Transcripts can be found here.

What is Know Your Net?

A look at the history of the internet to provide context for today's technology ecosystem. From the birth of the internet to the evolution of the hellscape that is social media today.

The World Wide Web has become synonymous with the internet, yet it’s really just one small but very visible part of the internet. How did that come into being?

The invention of the World Wide Web starts in Switzerland at the CERN research lab. You may be familiar with CERN if you follow news on the Large Hadron Collider and the search for the god particle.

While Tim Berners-Lee worked at CERN, he wanted to facilitate sharing and updating information among researchers. He took the idea of hypertext from Douglas Engelbart and connected it to the Transmission Control Protocol and domain name system to come up with HTTP (Hypertext Transmission Protocol) in 1989.

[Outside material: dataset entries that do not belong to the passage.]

DFT results

When a neutral W vacancy in W2MoCrN4 (space group P-6m2) (32-atom cell) is calculated with MGGAC, the DOS within ~0.4 eV of EF is 0.530 states/eV per atom.
When a Ta-on-Sc substitution (Ta(Sc)) in MgLaSc2Pd4 (space group R-3m) (1/8 substitution) is calculated with r2SCAN+SOC, the DOS within ~0.4 eV of EF is 0.620 states/eV per atom.
We ran WC on a Fe-on-Co substitution (Fe(Co)) in Co2CuSi2 (space group P4/mbm) (1/12 substitution) and found that its DOS within ~0.4 eV of EF is 0.353 states/eV per atom.
When a neutral Y vacancy (V(Y)) (site 2 of 2) in Y2TeSe (space group R3m) (28-atom simulation cell) is calculated with DFT (PBEsol), the DOS within ~0.4 eV of EF is 0.353 states/eV per atom.
When a Mn-on-Ti substitution (Mn(Ti)) in TiNbGe (space group P4/nmm) (1/8 substitution) is calculated with HSE12, the DOS within ~0.4 eV of EF is 0.421 states/eV per atom.
We ran r2SCAN meta-GGA on TiCuAl (space group Amm2) and found that its DOS within ~0.4 eV of EF is 0.513 states/eV per atom, its spin polarization around the Fermi energy is -3.21 % and its largest atomic spin magnetic moment is 1.198 μB.
We ran r2SCAN-L on a Pd-on-Rh substitution (Pd(Rh)) (site 4 of 4) in W2Rh9Zn (space group P4/mmm) (11.1% Pd doping) and found that its DOS within ~0.4 eV of EF is 0.775 states/eV per atom.
When a Zn-on-Pt substitution (Zn(Pt)) in PtNiAl2 (space group I-4m2) (1/9 substitution) is calculated with DFT (PBEsol), the DOS within ~0.4 eV of EF is 0.234 states/eV per atom.
When Co6Hf2ZrSi6 (space group C2/m) is calculated with r2SCAN+SOC, the DOS within ~0.4 eV of EF is 0.483 states/eV per atom.
When a neutral Ca antisite on the Si site (Ca(Si)) (4-fold site) in Ca2Pt4CuSi3 (space group P-4m2) (30-atom simulation cell) is calculated with r2SCAN meta-GGA, the DOS within ~0.4 eV of EF is 0.420 states/eV per atom.
When an Ir-on-Co substitution (Ir(Co)) (site 2 of 2) in Co4NiSi10 (space group I4/mmm) (12.5% Ir doping) is calculated with HSE06 hybrid DFT, the DOS within ~0.4 eV of EF is 0.206 states/eV per atom.
We ran MVS on a neutral Zr vacancy (V(Zr)) (site 1 of 2) in Zr3MoRu2Si3 (space group Cm) (27-atom simulation cell) and found that its DOS within ~0.4 eV of EF is 0.531 states/eV per atom.
When a neutral Ru antisite on the Lu site (Ru(Lu)) in Lu4Ru7Ge6 (space group Im-3m) (34-atom simulation cell) is calculated with MGGAC, the DOS within ~0.4 eV of EF is 0.635 states/eV per atom.
We ran HSE06 hybrid DFT on a neutral Ni vacancy in Zr3PtNi2Zn3 (space group P31m) (27-atom cell) and found that its DOS within ~0.4 eV of EF is 0.538 states/eV per atom.
We ran DFT (PBEsol) on CaNi3PdGa6 (space group Amm2) and found that its DOS within ~0.4 eV of EF is 0.392 states/eV per atom, its maximum phonon frequency at Γ (simulation cell) is 239.7 1/cm and its formation energy referenced to the P-6m2 phases of CaPd4Ga6 and CaNi4Ga6 is -1.739 meV/atom.
When a Cu-on-Ru substitution (Cu(Ru)) in YRu2Ga2C (space group P4/mmm) (1/8 substitution) is calculated with r2SCAN meta-GGA, the DOS within ~0.4 eV of EF is 0.432 states/eV per atom.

He built the first website and put it online August 6, 1991. The website is extremely basic by today’s standards but revolutionized the internet. In 1994 he founded the W3C at MIT, composed of various companies that were willing to create standards and recommendations to improve the quality of the web. He made his idea available freely with no patent or royalties due. This way they could be adopted by anyone.

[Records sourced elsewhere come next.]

| Crystal | Space group | Case | experiment | Method | Result |
|---|---|---|---|---|---|
| GaIn<sub>3</sub>O<sub>6</sub> | R3 | - | - | HSE03 | calculated widest gap near the Fermi level 2.758 eV; calculated gap between filled and empty levels 2.758 eV |
| FIPb | - | substitutional Bi on the Pb site in a sheet, under +1.5% of biaxial strain in its plane, 1 in 8 | - | PW91 | calculated widest gap near the Fermi level 0.981 eV |
| Hf<sub>3</sub>S<sub>6</sub>Se<sub>2</sub>Zr | Cm | neutral antisite Se on the S sublattice (site 4 of 6), 24-atom cell | - | HSE06@PBE | calculated widest gap near the Fermi level 1.246 eV; calculated gap between filled and empty levels 1.246 eV |
| SeTe<sub>3</sub>W<sub>2</sub> | P3m1 | - | - | DFT-PBE | calculated widest gap near the Fermi level 0.711 eV; calculated gap between filled and empty levels 0.711 eV |
| Ge<sub>3</sub>N<sub>8</sub>Si<sub>3</sub> | P-6 | neutral antisite Si on the Ge sublattice, 42-atom cell | - | HSE06@PBE | calculated widest gap near the Fermi level 4.785 eV; calculated gap between filled and empty levels 4.785 eV |
| magnesium germanium nitride | P3m1 | neutral O interstitial, under +2% of biaxial strain in the (0001) plane (on the ordered crystal's own axes), 36-atom cell | MgGeN2 (Pna21): band gap 4.28 eV (film, optical transmittance) | DFT (LDA) | calculated widest gap near the Fermi level 0.270 eV; calculated gap between filled and empty levels 0.270 eV |
| AsB<sub>2</sub>Sb | R3m | - | - | r2SCAN+D3(BJ) | calculated widest gap near the Fermi level 0.812 eV; calculated gap between filled and empty levels 0.812 eV |
| LaBiFe2O6 | R3 | - | LaBiFe2O6 (orthorhombic perovskite, Pnma): band gap 2.17 eV (ceramic, UV-Vis-NIR diffuse reflectance) | PBE0 | calculated widest gap near the Fermi level 4.053 eV; calculated gap between filled and empty levels 4.053 eV; largest spin moment on one atom 4.120 μB |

Computed values

Formula & Space group & Method & Result \\
\hline
intermetallic Zr2MnFe3 & #194 & r2SCAN & crystallographic density Dx 7.35 g cm⁻³; energy relative to competing phases 23 meV per atom; E_coh per atom 4.94 eV atom⁻¹; DOS(EF) 0.38 per eV per atom \\
SrBe2P2 & P-3m1 & LAK & crystallographic density Dx 3.15 g cm⁻³; energy relative to competing phases 32 meV per atom \\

The W3C is the World Wide Web Consortium. It’s a group of experts that set standards for the web. When it comes to the internet today, this is pretty much how leadership structures look for all of the underlying technology. For example, Steve Crocker was instrumental in creating the ARPA “Network Working Group” which would lead to the Internet Engineering Task Force in 1986. The IETF has no formal membership. It’s mission is to develop and promote voluntary internet protocol standards.

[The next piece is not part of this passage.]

Calculated properties

According to DFT-PBEsol, a (100)-oriented surface of SrAg4Ge2 (Cmmm, No. 65) (11.0 Å slab) has a surface energy γ of 1.0 J m-2.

Request for Comments is a type of publication from the technology community. It’s a memorandum describing methods, behaviors, research or innovations that are applicable to the working of the Internet. A memo is submitted either for peer review or to convey new concepts or information.

Internet specifications start as RFCs. Early RFCs were actual requests for comments. The pioneers of the internet avoided sounding too declarative and wanted to generate discussion. It leaves questions open and is less formal in style. Jon Postel is one pioneer primarily known for his contributions to Internet standards. He was the Editor for RFCs. In 1980 he proposed the Mail Transfer Protocol, known now as SMTP. It is the standard protocol for internet email.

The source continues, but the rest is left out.